__Instructions to follow__: In the data that follows, find the line with "[r²SCAN] ScGeIO6 (P312)"; transcribe it, every later line up to the one with "[GGA-PBEsol] KCl2 (I4/mmm): lowest", and that line as well, exactly and with no others.

(Stored items)

····················

First-principles data

1. SrMg2F6 (10-11) surface in No. 162, film 13.6 angstroms in thickness: HSE12 computed band-gap energy 8.90 eV
2. Mn4Co3Ni in No. 123: r2SCAN+rVV10 computed band-gap energy 0.00 eV
3. PbSnO3 (11-20) surface in No. 148, film 5.5 angstroms in thickness: HSE06 hybrid DFT computed band-gap energy 4.06 eV; vs observed: bulk PbSnO3 (Fd-3m): band gap 2.8 eV (powder, UV-vis diffuse reflectance)
4. BaRu2O6 (010) surface in No. 55, film 10.1 angstroms in thickness: PBEsol+DMFT computed band-gap energy 0.00 eV
5. Ta2Au in No. 2: HSE06 hybrid DFT computed band-gap energy 0.00 eV
6. MgNi6Ge6 in P6/mmm, (10-11) surface, 3.8 Å film: HSE06 hybrid DFT computed band-gap energy 0.00 eV
7. Hg4Zn2Se3S3 in No. 8: DFT-LDA computed band-gap energy 0.00 eV
8. TiTa2W2Mo4 (100) surface in No. 12, film 6.4 angstroms in thickness: DFT (PBEsol) computed band-gap energy 0.00 eV
9. ZrPtSSe3 in No. 8, 2D sheet, 1 monolayer: rVV10 computed band-gap energy 0.62 eV
10. Pd5Zn in P-62m, (10-10) surface, 12.3 Å film: r2SCAN meta-GGA computed band-gap energy 0.00 eV
11. SrTa2O6, (010) film, about 8 Å thick (on the ordered crystal's own axes): HSE06 hybrid DFT computed band-gap energy 5.31 eV
12. ZnAl4As4Se in R3m, (11-20) surface, 4.0 Å film: vdW-DF3-opt2 computed band-gap energy 2.02 eV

[r2SCAN+rVV10] Pb2ZrNbO6 (R3m): heat of formation = -2.46 eV/atom
[r²SCAN] ordered Cu2GeSe0.5S0.5Te2 (Cm): heat of formation = -0.17 eV/atom
[PET-OMat-S (machine-learned potential)] ScSi2NbO8 (I-4m2): lowest zone-centre optic mode frequency (negative when imaginary) = 141.2 cm⁻¹, orientation-averaged phonon thermal conductivity at 300 K = 13.31 W m⁻¹ K⁻¹, lattice thermal conductivity κ⊥ (normal to c) at 300 K = 12.30 W m⁻¹ K⁻¹, c-axis κ_lat at 300 K = 15.33 W m⁻¹ K⁻¹, isotopically pure lattice thermal conductivity κ_pure at 300 K, averaged over x, y and z = 13.35 W m⁻¹ K⁻¹
[r²SCAN] ordered Mg0.5Hg0.25Zn0.25Te (Pmm2): lattice constant a = 4.527 Å, unit cell dimension b = 9.070 Å, unit-cell edge length c = 6.394 Å, density = 5.218 g/cc, average nearest-neighbour interatomic distance = 2.732 Å, min. Mg–1NN distance = 2.780 Å
[r²SCAN] Rh3Hg2Sb (P-3m1): heat of formation = -0.07 eV/atom
[AFQMC] strontium triarsenide (SrAs3) (C2/m): cohesive energy of the solid = 3.290 eV/atom
[r²SCAN] zirconium monosulfide (ZrS) (P-62m): heat of formation = -1.60 eV/atom
[r²SCAN] ScGeIO6 (P312) (remark: without LO-TO splitting): highest Γ-point phonon frequency = 654 cm⁻¹
[HSE] Ca3AlN3 (P4/mmm): DOS near EF (about ±0.2 eV) = 0.131 states/eV per atom
[r²SCAN] PbMg4SeTe4 (I4/mmm), at 6 GPa (remark: doubtful: two programs disagree under PBEsol): average ε∞ = 10.09, orientationally averaged refractive index in the long-wavelength limit = 3.177
[GGA-PBEsol] KCl2 (I4/mmm): lowest zone-centre optic mode frequency (negative when imaginary) = 33.18 cm⁻¹
[DFT-LDA] Si3C (P-3m1): atomic volume = 14.3 Å³/atom
[GGA-PBEsol] LiCa2AgBr6 (R3), +4.5% uniaxial strain along [1-100], other dimensions held (remark: without LO-TO splitting): highest Γ-point phonon frequency = 219 cm⁻¹
[HSE] ScAuO2 (P6_3/mmc): lattice constant a = 3.248 Å, density = 8.227 g/cc
[HSE] K2CdSiS4 (I-42m): atomic volume = 24.7 Å³/atom
[HSE] Mg3GeO (Pm-3m): isotropic shear modulus μ (Hill approximation) = 67.95 GPa, Hill-averaged Young's modulus = 161.3 GPa, elastic constant C11 = 176.4 GPa, elastic constant C12 = 40.79 GPa, elastic constant C44 = 68.06 GPa, νH = 0.187
[PBEsol on HSE06 bands+SOC] ScInGaN3 (P3m1), +1.5% uniaxial strain along [0001]: isotropically averaged electron mobility μe at 300 K = 288.8 cm²/(V s), μe along the stress axis at 300 K = 319.1 cm²/(V s), average μe perpendicular to the stress direction at T = 300 K = 273.6 cm²/(V s), μh (300 K, directional average) = 61.80 cm²/(V s), hole mobility along the stress direction at 300 K = 32.04 cm²/(V s), 300 K mobility of holes averaged over directions perpendicular to the stress = 76.69 cm²/(V s)
[GGA-PBEsol] HfTaCSb (P6_3mc): atomic volume = 16.2 Å³/atom
[r²SCAN] Li5CuO2Te (P4/mmm): theoretical Eg^dir = 1.885 eV
[HSEsol] NbMoPt6Zn4 (I4/mmm): atomic volume = 14.3 Å³/atom
[r²SCAN] BaCdIn3 (I-4m2), +1% uniaxial strain along [100]: unit-cell edge length c = 12.32 Å, density = 6.670 g/cc, average nearest-neighbour interatomic distance = 3.071 Å, min. Ba–1NN distance = 3.747 Å, d_max from Ba to its first coordination shell = 3.952 Å, average transverse strain = -0.245 %
[HSE06+D3] ordered YClI0.5Br1.5 (P1): maximum zone-centre vibrational frequency of the computational cell = 259.2 cm⁻¹, ΔH_mix relative to YClBr2 (C2/m) and YClI2 (C2/m) = 2.347 meV/atom
[GGA-PBEsol] chalcopyrite magnesium silicon arsenide: lowest zone-centre optic mode frequency (negative when imaginary) = 71.31 cm⁻¹
[GGA-PBEsol] TiNb2Al9 (Fmmm), at 5 GPa: lowest zone-centre optic mode frequency (negative when imaginary) = 131.6 cm⁻¹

····················

__Written solution__:
[r²SCAN] ScGeIO6 (P312) (remark: without LO-TO splitting): highest Γ-point phonon frequency = 654 cm⁻¹
[HSE] Ca3AlN3 (P4/mmm): DOS near EF (about ±0.2 eV) = 0.131 states/eV per atom
[r²SCAN] PbMg4SeTe4 (I4/mmm), at 6 GPa (remark: doubtful: two programs disagree under PBEsol): average ε∞ = 10.09, orientationally averaged refractive index in the long-wavelength limit = 3.177
[GGA-PBEsol] KCl2 (I4/mmm): lowest zone-centre optic mode frequency (negative when imaginary) = 33.18 cm⁻¹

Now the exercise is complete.